I just can't get how the number of subsets can denote the possible number of events using this example. 
Tl, dr: How is the set of all events, the power set (i.e. set of all subsets) of the sample space?
 A: Maybe you are lacking a good intuition on what an event is.
An event is not some specific outcome of an experiment, but more like a property which an outcome either does have or not have.
Example. If you throw $n=4$ coins, then a result of your experiment is a sequence on four many heads or tails. But an event could be "there are at least two heads". Now, an outcome does have this property or it does not.
Example. Here is a property whith a different description than the last: "at least half of the outcomes are heads". Despite the different words, both events are actually the same: there are at least two heads if and only of at least the half of the outcomes is head.
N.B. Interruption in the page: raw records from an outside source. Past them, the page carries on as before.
Surrogate-model predictions for materials that may not exist (not first-principles results):

ML-DFT-HSE06 predicts that GdOsB₄ (gadolinium osmium boride) (Pbam, orthorhombic) has an estimated band gap of 0.0 eV.
ML-r2SCAN+rVV10 predicts that Mg₂GeS₄ (P-43n, cubic) has a m_e* of 0.8 mₑ.
ML-DFT-HSE06 gives non-crystalline Se₀.₅₃Te₀.₃₄Si₀.₁₃ (remark: a learned potential made the glass) an estimated bandgap energy with band tails omitted of 1.8 eV.
ML-DFT-HSE06 predicts that Eu on La's site in LaMg2NbN4 (Pmn21) (remark: further charges may be stable) has an E(0/−1) - E_VBM of 2.2 eV.
ML-DFT-r2SCAN predicts that non-crystalline Fe₀.₃₈Te₀.₃₂As₀.₃ (remark: a learned potential made the glass) has an ε_s of 21.
ML-r2SCAN with hybrid band edges predicts that a film of Si₀.₈Al₀.₂N₁.₂₇ on InGaAs₂ (remark: a learned potential made the glass; this method failed a lab check) has a conduction band offset (barrier for electrons) of 2.7 eV.
ML-DFT-r2SCAN gives the ZrMg–ZrO₂ interface (remark: a learned potential made the glass; this method failed a lab check) an effective workfunction Φ_eff of 3.6 eV.
ML-DFT-r2SCAN predicts that MgZnCr2O8 (R3) has a K_0 of 57 GPa.
ML-DFT-HSE06 gives SbAsO₃ (R-3, rhombohedral) an estimated band gap of 4.2 eV.
ML-DFT-r2SCAN gives the α-FeSi₂–BeTe (001) interface an interfacial energy of 1.8 J m-2.
ML-DFT-HSE06 predicts that non-crystalline silicon aluminum yttrium oxynitride (Si₀.₆₂Al₀.₂₉Y₀.₀₉O₁.₆₇₈N₀.₀₈₈) (remark: a learned potential made the glass) has an estimated band gap E_g including band-tail states of 5.2 eV.
ML-DFT-r2SCAN predicts that non-crystalline Si₀.₄₅Y₀.₃₇B₀.₁₈O₁.₇₂ (remark: a learned potential made the glass) has an ε_s of 9.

So we can indeed give properties by words as I did above, but we may hide similarities. A better way to give a property is by listing all the possible outcomes which have this property. For both above wordings we obtain
\begin{align}
&\mathrm{HHHH},\quad \mathrm{HHHT},\quad \mathrm{HHTH},\quad \mathrm{HTHH},\\
&\mathrm{THHH},\quad \mathrm{HHTT},\quad \mathrm{HTHT},\quad \mathrm{THHT},\\
&\mathrm{HTTH},\quad \mathrm{THTH},\quad \mathrm{TTHH}.
\end{align}
In other words, we can associate a property with the set of all outcomes which have this property, and this is a language and formulation independent description. This set is a subset of the state space because it does not necessarily contain all states, but maybe just some.
But we can also think the other way. Any possible subset of the statespace can be seen as the set of outcomes which have a specific property. We might not have a formulation in words for this property, but we could find one if we search for it. It is just not necessary. The subset is enough.
Example. The subset
$$\{\mathrm{HHHH},\mathrm{HHTT}\}$$
can be seen as the property "there are either no tails, or the third and fourth throw are tails". The empty set $\varnothing$ is an event too. It is a property which no sequence of four coin tosses has, e.g. "there are at least seven heads".
So all subsets are valid event descriptions. Therefore, the set of all events can be associated with the set of all subsets $-$ the powerset. And it is a basic mathematical fact that if a set $X$ has $k=|X|$ many elements, then the powerset has $2^k$ many elements.